Thursday, January 14, 2010

Paging Basil Hart

The State of Alaska sued Mercer over an actuarial error and Mercer's concealing it, Gretchen Morgenson at the NYT, 20 December 2009: http://www.nytimes.com/2009/12/20/business/20gret.html. "'Following standard Mercer policies designed to prevent clients from discovering Mercer's errors,' Alaska's lawyers contend, 'Mercer's actuaries carefully avoided creating a written record of their discussions and calculations, in order, one of them testified, to avoid creating a "trace"," my emphasis. Interesting. Did Deloitte & Touche (D&T), Mercer's CPAs know this, i.e., Mercer's records are incomplete and Mercer's policy was to have incomplete records? Did Mercer violate the Foreign Corrupt Practices Act?

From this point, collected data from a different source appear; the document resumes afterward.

First-principles data

r2SCAN meta-GGA run on lutetium carbide Lu3C2 (P-3m1, no. 164), on the lattice of Y3C2 finished: DOS within ~0.2 eV of EF = 0.265 states/eV per atom, ħω_p (directional average) = 1.988 eV, Drude ħω_p (ab-plane component) = 2.427 eV, Drude plasma frequency for light polarized along c = 0.289 eV, orientationally averaged ρλ figure of merit = 44.85 10⁻¹⁶ Ω m², in-plane ρ0 × λ (⊥ c) = 30.14 10⁻¹⁶ Ω m²
MACE-MPA-0 (machine-learned potential) run on Sr2Fe2OSe2F2 (I4/mmm, no. 139), at 4 GPa (remark: without LO-TO splitting) finished: highest optical phonon frequency at Γ = 440 cm-1
HSE06 hybrid DFT run on gold vanadium telluride Au3VTe4 (P-43m, no. 215) finished: calculated energy band gap = 1.02 eV
PET-OMat-S (machine-learned potential) run on ordered Al0.5Ga0.5Pt (I4/mmm, no. 139) finished: elastic constant C11 = 219.7 GPa, elastic constant C12 = 120.8 GPa, elastic constant C13 = 171.4 GPa, elastic constant C33 = 167.9 GPa, elastic constant C44 = 49.65 GPa
HSE06 hybrid DFT run on GeSn2Te2Se (C2, no. 5) finished: electron effective mass = 0.15 m_0
optPBE-vdW run on PdGeS4 (P2/m, no. 10), on the lattice of PdGeSe4 finished: calculated energy band gap = 0.40 eV
r2SCAN meta-GGA run on Ba2HgTe2F2 (P-4m2, no. 115) finished: directional harmonic mean hole mass ⟨1/mh*⟩⁻¹ = 0.607 m_0
GFN1-xTB (tight binding) run on rhombohedral MoS2, at 1 GPa (remark: doubtful: it relaxed to a cell whose proportions differ from the given one's by over 8%; without LO-TO splitting) finished: highest optical phonon frequency at Γ = 407 cm-1 [observed: MoS2 (P63/mmc) at ambient pressure: highest zone-centre phonon 470 cm⁻¹ (300 K, infrared reflectivity)]
DFT (PBEsol) run on ordered Ga0.5Al0.5O (R-3m, no. 166) finished: DOS within ~0.2 eV of EF = 0.023 states/eV per atom
rVV10 run on SnGe5P6 (Cm, no. 8), at 1.5 GPa finished: DOS within ~0.4 eV of EF = 0.100 states/eV per atom
DFT (PBEsol) run on titanium molybdenum indium carbide TiMoInC (P-6m2, no. 187) finished: elastic constant C33 = 290.0 GPa, elastic constant C44 = 103.2 GPa, Poisson's ratio νH in the Hill approximation = 0.238, longitudinal sound velocity vl (polycrystalline) = 6.266 km s⁻¹, S-wave velocity of the polycrystalline material = 3.676 km s⁻¹, Debye characteristic temperature from elastic data = 499.4 K
r2SCAN meta-GGA run on intermetallic TiIrCoAl (F-43m, no. 216) finished: net magnetic moment μ = 0.25 Bohr magnetons per atom
vdW-DF2 run on Si (Ia-3, no. 206), -0.5% biaxial strain in the (111) plane finished: strain energy = 0.530 meV atom⁻¹, mean in-plane normal stress in the tension-positive convention = -0.861 GPa
DFT (PBEsol) run on scandium zirconium germanide ScZr3Ge2 (P-4m2, no. 115) finished: cell volume per atom = 19.4 Å3/atom
PET-OMat-S (machine-learned potential) run on intermetallic NbV2 (Fd-3m, no. 227) finished: longitudinal sound velocity vl (polycrystalline) = 5.589 km s⁻¹, S-wave velocity of the polycrystalline material = 2.358 km s⁻¹, Debye characteristic temperature from elastic data = 319.8 K
r2SCAN meta-GGA run on MgZn4Se4Te (Imm2) finished: static dielectric constant = 9.2
DFT (PBEsol) run on intermetallic Ti2VSn (P4/mmm, no. 123) finished: formation enthalpy = -0.27 eV/atom
SevenNet-l3i5 (machine-learned potential) run on intermetallic IrCo2Al2Ga (I4/mmm, no. 139) finished: B0 = 191 GPa
DFT (PBEsol) run on hafnium niobium molybdenum carbide HfNbMo2C4 (Pmm2, no. 25) finished: cell volume per atom = 10.8 Å3/atom
HSE06 hybrid DFT run on gallium aluminum nitride GaAl2N3 (Immm, no. 71), -1.6% uniaxial strain along [010] finished: calculated minimum direct band gap = 4.201 eV [observed: GaAl2N3 (alloy, P63mc): band gap 4.87 eV (film, optical transmittance and reflectance)]
PET-OMAD-S (machine-learned potential) run on intermetallic Ta3W4Ti (Pmm2, no. 25) finished: lowest zone-center optical phonon frequency (negative if imaginary) = 97.21 cm-1
r2SCAN meta-GGA run on CoSnCl5F (P1, no. 1), at 2 GPa finished: net magnetic moment μ = 0.38 Bohr magnetons per atom
evGW0@r²SCAN run on 4H-SnS2 (P63mc), +3% biaxial strain in the (0001) plane finished: calculated minimum direct band gap = 2.342 eV [observed: unstrained SnS2 (CdI2 type, P-3m1): smallest direct gap 2.88 eV (single crystal, forbidden direct transitions, optical absorption)]
RS-DDH run on KLaGeF6 (P3, no. 143) finished: calculated minimum direct band gap = 8.731 eV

First-principles data

- Nb4GeC2Sb (P-6m2): r²SCAN+SOC electronic density of states near the Fermi level (within about 0.4 eV) 0.434 states/eV per atom
- Ni2PdPt3Fe6 (P4/mmm), Cr atom occupying a Fe lattice site (site 1 of 3), x_Cr = 8.33%: r2SCAN electronic density of states near the Fermi level (within about 0.4 eV) 0.709 states/eV per atom, spin polarization near the Fermi level -43.25 %, cell spin magnetic moment 42.97 μB, maximum atom-resolved spin moment 3.282 μB
- ZrHf2Al4C6 (R3m), Sn atom occupying an Al lattice site (site 3 of 4), 1 out of 16: rev-vdW-DF2 electronic density of states near the Fermi level (within about 0.4 eV) 0.123 states/eV per atom
- WSi4C5 (R3m): PBEsol electronic density of states near the Fermi level (within about 0.4 eV) 0.214 states/eV per atom
- TiCoNi2Si2 (P21/m), neutral Ni vacancy (4-fold site), 24-atom cell: r²SCAN-L electronic density of states near the Fermi level (within about 0.4 eV) 0.695 states/eV per atom
- Pd13Fe3 (Amm2), neutral vacant Pd site (site 4 of 7), 32-atom simulation cell: r2SCAN electronic density of states near the Fermi level (within about 0.4 eV) 0.730 states/eV per atom, spin polarization near the Fermi level -48.19 %, cell spin magnetic moment 28.61 μB, maximum atom-resolved spin moment 3.604 μB
- Rh8Y3Mg (Cm), neutral vacant Rh site (site 1 of 4), 36-atom simulation cell: N12 electronic density of states near the Fermi level (within about 0.4 eV) 0.817 states/eV per atom
- Nb2CrMn (P4/mmm), neutral Mn vacancy, 32-atom cell: LDA electronic density of states near the Fermi level (within about 0.4 eV) 0.854 states/eV per atom
- TaSiC2 (Cm), Ga atom occupying a Si lattice site (site 1 of 2), 1 out of 12: OFR2 electronic density of states near the Fermi level (within about 0.4 eV) 0.303 states/eV per atom
- AlGa2LaMg (I-4m2), neutral vacant Mg site, 25-atom simulation cell: r²SCAN+D4+SOC electronic density of states near the Fermi level (within about 0.4 eV) 0.369 states/eV per atom
- AgSi2Bi3 (Cc): PBEsol electronic density of states near the Fermi level (within about 0.4 eV) 0.210 states/eV per atom
- TiW2Si2C5 (P3m1), Ga atom occupying a Si lattice site (site 2 of 2), 1 out of 8: HSE06 electronic density of states near the Fermi level (within about 0.4 eV) 0.261 states/eV per atom
- NiCo2FeSe6 (R3), Mn atom occupying a Co lattice site (site 2 of 2), 1 out of 6: PBEsol electronic density of states near the Fermi level (within about 0.4 eV) 0.747 states/eV per atom, spin polarization near the Fermi level -2.45 %, cell spin magnetic moment 3.308 μB, maximum atom-resolved spin moment 2.369 μB
- Cu7Pt5 (C2/m): PBEsol electronic density of states near the Fermi level (within about 0.4 eV) 0.688 states/eV per atom, Voigt–Reuss–Hill shear modulus 64.13 GPa, polycrystalline Young's modulus (Hill) 174.9 GPa, Poisson's ratio (Voigt–Reuss–Hill average) 0.364, polycrystalline P-wave velocity 4.459 km s⁻¹, transverse elastic wave velocity in the polycrystal 2.063 km s⁻¹
- Sc10In3Sb3 (P-62m), Ti substituting for Sc (next to 3 In, 3 Sb and 2 Sc), 1 in 20: PBEsol electronic density of states near the Fermi level (within about 0.4 eV) 0.875 states/eV per atom, spin polarization near the Fermi level 1.04 %, cell spin magnetic moment 0.746 μB, maximum atom-resolved spin moment 0.529 μB
- Ni5PdFe6 (Cmmm): r2SCAN electronic density of states near the Fermi level (within about 0.4 eV) 0.624 states/eV per atom, spin polarization near the Fermi level -54.75 %, maximum atom-resolved spin moment 3.043 μB
- kotulskite (PdTe) (P63/mmc), Cl substituting for Te, 1 in 24: MS0 (remark: doubtful) electronic density of states near the Fermi level (within about 0.4 eV) 0.429 states/eV per atom
- Sn2Cu9Mg (R-3m), Zn atom occupying a Cu lattice site (site 1 of 3), x_Zn = 11.1%: r2SCAN electronic density of states near the Fermi level (within about 0.4 eV) 0.296 states/eV per atom
- In7N3P3As (Cm): r2SCAN electronic density of states near the Fermi level (within about 0.4 eV) 0.038 states/eV per atom
- In9Y2Ca (P4/mmm), Mg atom occupying an In lattice site (site 1 of 4), 1 out of 18: r²SCAN+SOC electronic density of states near the Fermi level (within about 0.4 eV) 0.401 states/eV per atom
- ScZrN (P3m1): rVV10 electronic density of states near the Fermi level (within about 0.4 eV) 0.785 states/eV per atom
- Sc5SbBi4 (Immm), neutral vacant Sc site (site 2 of 3), 30-atom simulation cell: r2SCAN electronic density of states near the Fermi level (within about 0.4 eV) 0.314 states/eV per atom
- β-ZrSi (Cmcm), Mn substituting for Zr, 1 in 12: PBEsol electronic density of states near the Fermi level (within about 0.4 eV) 0.372 states/eV per atom, spin polarization near the Fermi level 0.78 %, cell spin magnetic moment 3.017 μB, maximum atom-resolved spin moment 3.016 μB
- Cu2Pt3La (P6/mmm): HSE06 electronic density of states near the Fermi level (within about 0.4 eV) 0.366 states/eV per atom
- Al8Zr3Y (R3m): r2SCAN electronic density of states near the Fermi level (within about 0.4 eV) 0.367 states/eV per atom
- Ti5TaC4Si2 (P-3m1), neutral vacant Ti site (site 3 of 3), 48-atom simulation cell: HSE06 electronic density of states near the Fermi level (within about 0.4 eV) 0.280 states/eV per atom
- VTi3Zr2C6 (P4/mmm), Ta atom occupying a Ti lattice site (site 2 of 2), 1 out of 12: r²SCAN+SOC electronic density of states near the Fermi level (within about 0.4 eV) 0.269 states/eV per atom
- HfAs (R3m), neutral C in an interstitial position, 28-atom simulation cell: v2-sregTM electronic density of states near the Fermi level (within about 0.4 eV) 0.297 states/eV per atom
- Al3CuNiPdZr3 (P-6), neutral Ni on the Zr site, 27-atom simulation cell: LDA electronic density of states near the Fermi level (within about 0.4 eV) 0.673 states/eV per atom
- Zn3PdY3Si2 (P31m), neutral Zn on the Si site, 27-atom simulation cell: r²SCAN+D3(BJ) electronic density of states near the Fermi level (within about 0.4 eV) 0.431 states/eV per atom
- PdPtTiMg (F-43m), neutral Pt on the Pd site, 32-atom simulation cell: TM electronic density of states near the Fermi level (within about 0.4 eV) 0.753 states/eV per atom
- Sn2IrRhBa (P4/nmm), Ag atom occupying a Rh lattice site, x_Ag = 25%: WC electronic density of states near the Fermi level (within about 0.4 eV) 0.686 states/eV per atom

formula & symmetry & system & method & remark & result & expt. \\
\hline
alpha-pentatantalum trisilicide & - & - & PBE & - & formation energy from the elements -0.61 eV/atom & formation enthalpy -334.9 kJ/mol, or -0.4339 eV/atom \\
monoclinic NiP2 & C2/c & - & PBE0 & - & formation energy from the elements -0.51 eV/atom & formation enthalpy -40 kcal/mol (298 K) \\
tetragonal bismuth(III) oxychloride & P4/nmm & - & r2SCAN+D4 & without LO-TO splitting & highest-frequency Γ mode without LO–TO splitting 487 cm⁻¹ & - \\
tetragonal Na2Ti2Sb2O & I4/mmm & - & vdW-DF-cx & - & lattice parameter a 4.105 Å; unit-cell parameter c 16.725 Å & a = 4.144, c = 16.561 Å \\
monoclinic Bi2Hg3S2Cl8 & C2/m & - & B3LYP & - & computed energy band gap 3.90 eV & band gap 3.26 eV (optical measurement) \\
monoclinic LaSbS2Br2 & P21/c & on the r2SCAN+rVV10 structure & PBE0 & - & computed Eg^dir 3.73 eV & - \\
B2 MgAg & Pm-3m & - & r2SCAN+D3 & - & average volume per atom 17.5 Å³/atom & volume 16.85 Å³/atom (diffraction) \\
cubic perovskite barium zirconium oxide & - & - & r2SCAN+rVV10 & - & average volume per atom 14.8 Å³/atom & volume 14.73 Å³/atom (diffraction) \\
La3LuSe6 & Pnnm & - & optB86b-vdW & - & average volume per atom 26.9 Å³/atom & volume 26.68 Å³/atom (193 K, diffraction) \\
orthorhombic Ba3P3O10Cl & Pca21 & on the r2SCAN structure & G0W0 and the Bethe-Salpeter equation, for the lowest exciton, which may be dark or indirect & - & computed Eg,opt 7.62 eV & - \\
dhcp lanthanum metal & - & - & vdW-DF2 & - & net magnetization 0.00 μB per atom & - \\
orthorhombic molybdenum hemicarbide & - & - & BEEF-vdW & - & formation energy from the elements -0.11 eV/atom & formation enthalpy -52.3 kJ/mol (orthorhombic, 298 K) \\
rock-salt KCl & Fm-3m & - & MS2 & - & bulk modulus 19 GPa & bulk modulus 18.1 GPa (295 K, Voigt-Reuss-Hill average of measured elastic constants) \\
m-lithium zirconium oxide & - & - & PET-OMat (a learned potential that was trained on PBE), at its own relaxed structure and not DFT's & - & formation energy from the elements -2.75 eV/atom & formation enthalpy -1777 kJ/mol (298.15 K, isoperibol solution calorimetry) \\
C15 HfV2 & Fd-3m & - & LAK & - & m_spin(V) 1.40 μB & - \\
millerite (NiS) & R3m & - & PBE & - & formation energy from the elements -0.36 eV/atom & formation enthalpy -82 kJ/mol (millerite, 298.15 K) \\
D03 Fe3Ga & - & - & BLYP & - & lattice parameter a 5.854 Å & a = 5.812 Å \\
wolframite-type magnesium wolframate & P2/c & - & r2SCAN & - & computed Eg^dir 3.87 eV & band gap 4.06 eV (wolframite, direct, optical absorption) \\
rock-salt RbCl & Fm-3m & - & optB88-vdW & - & isotropic modulus of rigidity 8.65 GPa; isotropic Young's modulus 22.4 GPa; isotropic Poisson ratio ν 0.296; elastic constant C11 46.2 GPa; elastic constant C12 4.4 GPa; elastic constant C13 4.4 GPa & shear modulus 7.8 GPa, Young's modulus 21 GPa (cubic, polycrystal, 293 K), Poisson's ratio 0.298 (NaCl structure, polycrystal, 298 K, Voigt-Reuss-Hill average of single-crystal constants, from single-crystal elastic constants), C11 36.589 GPa (NaCl type, single crystal, 298 K), C12 6.3 GPa (295 K) \\
Nb3Se5Cl7 & P21/m & - & r2SCAN & - & computed energy band gap 1.34 eV & band gap 1.49 eV (monoclinic, 300 K) \\
rock-salt SrTe & Fm-3m & - & r2SCAN+rVV10 & - & elastic constant C33 89.0 GPa; elastic constant C44 16.3 GPa; elastic constant C66 16.3 GPa & - \\
tetragonal barium dioxide & I4/mmm & - & HSE06+D3 & - & computed Eg^dir 3.72 eV & - \\
hexagonal YCo3B2 & P6/mmm & - & vdW-DF3-opt2 & - & average volume per atom 10.7 Å³/atom & volume 11.11 Å³/atom (diffraction) \\
ilmenite iron titanium trioxide & - & - & r2SCANh & - & average volume per atom 10.4 Å³/atom & volume 10.53 Å³/atom (diffraction) \\
chalcopyrite cadmium germanium diarsenide & - & - & HSEsol & - & formation energy from the elements -0.14 eV/atom & formation enthalpy -64.8 kJ/mol, or -0.168 eV/atom \\
tetragonal yttrium nickel borocarbide & I4/mmm & - & r2SCAN & - & lattice parameter a 3.515 Å; unit-cell parameter c 10.424 Å & a = 3.528, c = 10.546 Å (polycrystal, X-ray diffraction) \\
cubic cobalt diselenide & - & - & HSE06 & - & m_spin(Co) 1.17 μB & - \\
Bi2MnTe4 & R-3m & - & revPBE & it relaxed far from the starting structure; in its own antiferromagnetic order & net magnetization 0.00 μB per atom & - \\
chalcopyrite zinc silicon diphosphide & I-42d & on the r2SCAN structure & r2SCAN with independent particles and r2SCAN's gap & - & high-frequency dielectric constant 9.77 & electronic permittivity 9.68 (along c, 300 K, infrared reflectivity) \\
pyrochlore yttrium dititanate & Fd-3m & - & B3LYP & - & computed Eg^dir 4.73 eV & - \\
orthorhombic Rb3Ti3O(PO4)3(P2O7) & Pca21 & - & r2SCAN+D3 & - & computed energy band gap 3.11 eV & band gap 3.54 eV (orthorhombic, UV-Vis diffuse reflectance) \\
K2Mo2O7 & P-1 & - & PBE0 & - & computed energy band gap 5.83 eV & - \\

Should Mercer's incompete records be admitted against it in all future litigation, i.e., no Mercer record should be subject to the "books and records exception: FRE 803. Does this reflect on Mercer's management's integrity, well, D&T? As Basil Hart wrote, "pure documentary history seems to me akin to mythology", my 7 February 2008 post:

Explain this to some PCAOB idiot, that's right, idiot. "You mean CPA workpapers can mean nothing"? Yes boys and girls. Hart continues, "Many are the gaps to be found in official archives, token of documents destroyed later to conceal what might impair a commander's reputation". Can you not trust a set of CPAs workpapers, even the Big 87654's, are complete? Yes. That you may not presume PCAOB inspection files are complete? You betcha.

1 comment:

Anonymous said...

"Many are the gaps to be found in official archives, token of documents destroyed later to conceal what might impair a commander's reputation"

No... people would destroy documents?